ACTIVITY> Each line in the listing below that includes "against" should be counted; give the total and nothing more.

SUPPLIED MATERIAL>
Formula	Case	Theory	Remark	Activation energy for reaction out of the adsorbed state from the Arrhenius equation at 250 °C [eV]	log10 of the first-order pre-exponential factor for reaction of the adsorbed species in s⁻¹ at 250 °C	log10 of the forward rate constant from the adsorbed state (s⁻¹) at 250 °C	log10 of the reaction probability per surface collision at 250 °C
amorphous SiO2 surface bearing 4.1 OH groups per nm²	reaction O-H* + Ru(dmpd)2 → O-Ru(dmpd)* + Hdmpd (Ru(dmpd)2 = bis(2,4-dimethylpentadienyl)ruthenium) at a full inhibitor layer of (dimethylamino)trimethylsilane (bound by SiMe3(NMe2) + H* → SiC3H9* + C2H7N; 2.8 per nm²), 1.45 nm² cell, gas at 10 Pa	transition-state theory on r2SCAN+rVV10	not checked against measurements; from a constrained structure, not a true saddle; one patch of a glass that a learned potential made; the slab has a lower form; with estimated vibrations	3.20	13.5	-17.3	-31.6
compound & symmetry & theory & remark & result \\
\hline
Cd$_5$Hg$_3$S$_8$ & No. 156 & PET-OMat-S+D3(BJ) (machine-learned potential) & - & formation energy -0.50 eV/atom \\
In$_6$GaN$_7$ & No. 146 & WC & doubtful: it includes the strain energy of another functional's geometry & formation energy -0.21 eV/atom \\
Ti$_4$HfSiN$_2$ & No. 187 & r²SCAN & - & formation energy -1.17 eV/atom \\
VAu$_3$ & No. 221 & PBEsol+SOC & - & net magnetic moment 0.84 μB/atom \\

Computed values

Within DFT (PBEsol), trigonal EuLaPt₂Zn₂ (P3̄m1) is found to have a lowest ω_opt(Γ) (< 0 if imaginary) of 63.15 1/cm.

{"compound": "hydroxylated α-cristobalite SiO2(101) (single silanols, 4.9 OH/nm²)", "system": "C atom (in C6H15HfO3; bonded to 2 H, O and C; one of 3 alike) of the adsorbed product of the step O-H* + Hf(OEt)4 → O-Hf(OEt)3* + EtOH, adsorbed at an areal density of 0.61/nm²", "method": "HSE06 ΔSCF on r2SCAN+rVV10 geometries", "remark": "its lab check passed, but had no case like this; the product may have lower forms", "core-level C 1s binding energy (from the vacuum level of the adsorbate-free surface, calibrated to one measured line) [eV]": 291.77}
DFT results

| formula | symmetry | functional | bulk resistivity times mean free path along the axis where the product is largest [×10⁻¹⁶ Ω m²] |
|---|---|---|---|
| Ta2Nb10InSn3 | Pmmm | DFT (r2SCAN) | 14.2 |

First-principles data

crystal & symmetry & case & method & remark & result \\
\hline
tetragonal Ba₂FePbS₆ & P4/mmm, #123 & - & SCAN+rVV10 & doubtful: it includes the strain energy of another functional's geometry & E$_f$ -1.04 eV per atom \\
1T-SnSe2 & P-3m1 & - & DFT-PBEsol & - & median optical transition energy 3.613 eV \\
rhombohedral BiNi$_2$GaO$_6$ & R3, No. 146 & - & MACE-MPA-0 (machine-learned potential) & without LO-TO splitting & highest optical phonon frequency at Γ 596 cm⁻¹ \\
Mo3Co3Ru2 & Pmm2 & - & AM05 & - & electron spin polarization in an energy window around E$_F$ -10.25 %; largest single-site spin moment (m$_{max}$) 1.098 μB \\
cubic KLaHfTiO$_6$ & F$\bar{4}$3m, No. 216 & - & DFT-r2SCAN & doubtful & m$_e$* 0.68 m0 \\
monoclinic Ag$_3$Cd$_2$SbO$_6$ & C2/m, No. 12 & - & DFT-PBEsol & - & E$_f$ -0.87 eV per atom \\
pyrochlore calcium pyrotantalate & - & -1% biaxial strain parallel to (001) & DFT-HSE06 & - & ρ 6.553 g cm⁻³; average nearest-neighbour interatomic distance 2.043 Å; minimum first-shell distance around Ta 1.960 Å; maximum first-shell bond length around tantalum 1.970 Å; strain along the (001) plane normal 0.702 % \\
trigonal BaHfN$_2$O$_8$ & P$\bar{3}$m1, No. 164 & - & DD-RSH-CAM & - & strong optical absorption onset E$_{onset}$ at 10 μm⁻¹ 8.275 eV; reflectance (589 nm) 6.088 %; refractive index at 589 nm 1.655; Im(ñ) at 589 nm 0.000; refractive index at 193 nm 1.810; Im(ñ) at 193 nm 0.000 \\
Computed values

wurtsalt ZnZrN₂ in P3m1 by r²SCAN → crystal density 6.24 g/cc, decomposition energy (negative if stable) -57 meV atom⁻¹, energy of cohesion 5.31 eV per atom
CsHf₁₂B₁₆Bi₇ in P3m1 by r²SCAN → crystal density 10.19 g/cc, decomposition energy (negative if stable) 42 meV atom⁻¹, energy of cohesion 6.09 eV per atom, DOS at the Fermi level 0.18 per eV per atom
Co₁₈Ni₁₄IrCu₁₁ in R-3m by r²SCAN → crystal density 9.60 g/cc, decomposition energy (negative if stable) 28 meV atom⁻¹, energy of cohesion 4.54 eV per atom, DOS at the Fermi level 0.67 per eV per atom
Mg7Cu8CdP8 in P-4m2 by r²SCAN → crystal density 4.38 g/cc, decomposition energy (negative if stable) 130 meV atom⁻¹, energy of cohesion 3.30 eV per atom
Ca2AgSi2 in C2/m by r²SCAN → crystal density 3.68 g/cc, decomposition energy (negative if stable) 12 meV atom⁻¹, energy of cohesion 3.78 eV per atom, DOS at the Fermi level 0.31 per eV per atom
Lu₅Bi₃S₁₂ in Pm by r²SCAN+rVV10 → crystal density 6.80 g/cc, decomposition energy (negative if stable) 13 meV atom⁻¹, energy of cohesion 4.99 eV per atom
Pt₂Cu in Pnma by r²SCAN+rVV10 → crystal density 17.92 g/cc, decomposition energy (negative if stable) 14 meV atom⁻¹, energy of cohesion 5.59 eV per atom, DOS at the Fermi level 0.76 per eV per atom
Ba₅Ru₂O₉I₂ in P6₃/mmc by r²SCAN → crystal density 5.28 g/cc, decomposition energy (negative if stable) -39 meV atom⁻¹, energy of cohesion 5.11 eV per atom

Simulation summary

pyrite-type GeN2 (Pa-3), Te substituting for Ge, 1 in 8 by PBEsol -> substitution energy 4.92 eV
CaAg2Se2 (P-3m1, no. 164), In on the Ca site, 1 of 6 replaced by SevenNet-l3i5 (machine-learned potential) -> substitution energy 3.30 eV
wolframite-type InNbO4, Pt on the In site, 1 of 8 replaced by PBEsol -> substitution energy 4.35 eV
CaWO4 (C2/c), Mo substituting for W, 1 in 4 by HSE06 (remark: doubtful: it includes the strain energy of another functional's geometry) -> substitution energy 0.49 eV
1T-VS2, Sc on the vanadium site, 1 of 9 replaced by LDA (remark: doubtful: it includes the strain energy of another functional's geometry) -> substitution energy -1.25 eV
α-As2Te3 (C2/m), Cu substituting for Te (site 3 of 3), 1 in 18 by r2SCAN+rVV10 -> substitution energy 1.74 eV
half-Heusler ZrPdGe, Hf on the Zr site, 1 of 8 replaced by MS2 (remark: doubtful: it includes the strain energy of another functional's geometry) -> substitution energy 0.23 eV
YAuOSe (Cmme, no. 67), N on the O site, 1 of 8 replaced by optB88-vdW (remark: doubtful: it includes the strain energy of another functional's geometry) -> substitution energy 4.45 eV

...

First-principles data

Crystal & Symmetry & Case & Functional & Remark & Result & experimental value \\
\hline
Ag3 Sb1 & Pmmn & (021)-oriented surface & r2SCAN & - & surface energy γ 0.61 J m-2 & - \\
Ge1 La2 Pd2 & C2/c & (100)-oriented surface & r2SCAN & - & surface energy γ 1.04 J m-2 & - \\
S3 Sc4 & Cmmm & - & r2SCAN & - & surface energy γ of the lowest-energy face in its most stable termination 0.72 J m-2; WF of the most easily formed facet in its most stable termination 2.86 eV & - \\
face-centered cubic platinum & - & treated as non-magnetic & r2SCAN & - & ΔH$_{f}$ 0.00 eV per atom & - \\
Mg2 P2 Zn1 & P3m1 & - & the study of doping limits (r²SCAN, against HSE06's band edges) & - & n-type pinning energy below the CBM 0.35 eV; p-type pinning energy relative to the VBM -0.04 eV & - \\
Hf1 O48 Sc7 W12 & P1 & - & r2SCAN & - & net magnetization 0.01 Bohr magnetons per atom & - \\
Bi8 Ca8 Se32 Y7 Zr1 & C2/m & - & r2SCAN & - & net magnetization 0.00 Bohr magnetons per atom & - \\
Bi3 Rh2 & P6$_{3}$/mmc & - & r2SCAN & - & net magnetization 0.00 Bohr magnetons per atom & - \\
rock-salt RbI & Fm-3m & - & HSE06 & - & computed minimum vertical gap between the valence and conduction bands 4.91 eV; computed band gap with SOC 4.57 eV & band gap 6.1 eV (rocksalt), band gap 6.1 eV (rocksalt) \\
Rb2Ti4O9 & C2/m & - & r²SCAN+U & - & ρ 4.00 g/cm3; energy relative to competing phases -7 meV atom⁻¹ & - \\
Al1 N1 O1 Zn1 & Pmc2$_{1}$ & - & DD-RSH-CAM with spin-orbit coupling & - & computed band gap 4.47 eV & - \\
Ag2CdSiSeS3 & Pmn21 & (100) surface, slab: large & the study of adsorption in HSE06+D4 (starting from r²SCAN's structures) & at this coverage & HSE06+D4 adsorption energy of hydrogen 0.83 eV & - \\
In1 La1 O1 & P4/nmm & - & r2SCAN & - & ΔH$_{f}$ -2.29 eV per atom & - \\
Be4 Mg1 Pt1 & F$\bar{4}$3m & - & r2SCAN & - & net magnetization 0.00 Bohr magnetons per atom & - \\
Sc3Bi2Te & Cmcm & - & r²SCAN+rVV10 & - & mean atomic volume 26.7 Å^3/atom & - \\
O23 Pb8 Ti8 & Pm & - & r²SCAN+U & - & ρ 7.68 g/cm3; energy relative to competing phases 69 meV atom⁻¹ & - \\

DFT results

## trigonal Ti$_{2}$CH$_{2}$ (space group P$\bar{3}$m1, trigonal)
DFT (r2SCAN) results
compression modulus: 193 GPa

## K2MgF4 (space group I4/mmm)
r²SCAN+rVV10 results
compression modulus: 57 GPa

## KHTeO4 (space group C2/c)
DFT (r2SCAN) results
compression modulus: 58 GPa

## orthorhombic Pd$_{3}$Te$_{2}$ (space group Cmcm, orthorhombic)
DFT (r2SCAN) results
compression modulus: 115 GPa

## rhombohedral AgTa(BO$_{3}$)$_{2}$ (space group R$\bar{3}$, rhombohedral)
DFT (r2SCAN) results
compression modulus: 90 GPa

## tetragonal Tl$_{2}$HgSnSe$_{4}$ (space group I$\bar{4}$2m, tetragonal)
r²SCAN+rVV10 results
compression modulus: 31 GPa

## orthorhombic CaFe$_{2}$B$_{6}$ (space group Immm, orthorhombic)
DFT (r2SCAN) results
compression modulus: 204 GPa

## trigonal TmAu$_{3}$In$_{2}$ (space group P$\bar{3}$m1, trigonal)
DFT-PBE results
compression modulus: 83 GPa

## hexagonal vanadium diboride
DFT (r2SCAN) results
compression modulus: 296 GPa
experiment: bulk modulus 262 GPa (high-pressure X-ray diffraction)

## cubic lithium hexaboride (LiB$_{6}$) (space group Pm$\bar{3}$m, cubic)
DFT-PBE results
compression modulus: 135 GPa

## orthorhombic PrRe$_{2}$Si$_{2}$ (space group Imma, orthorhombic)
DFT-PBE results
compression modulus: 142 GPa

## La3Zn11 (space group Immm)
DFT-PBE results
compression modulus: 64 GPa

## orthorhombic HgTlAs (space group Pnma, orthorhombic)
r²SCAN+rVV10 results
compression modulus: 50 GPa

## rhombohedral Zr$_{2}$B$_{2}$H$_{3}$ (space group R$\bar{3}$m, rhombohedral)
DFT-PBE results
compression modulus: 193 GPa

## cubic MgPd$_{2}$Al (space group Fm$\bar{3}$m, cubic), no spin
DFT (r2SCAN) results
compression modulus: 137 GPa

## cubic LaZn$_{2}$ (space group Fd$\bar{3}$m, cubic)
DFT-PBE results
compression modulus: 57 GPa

ANSWER SPACE> 2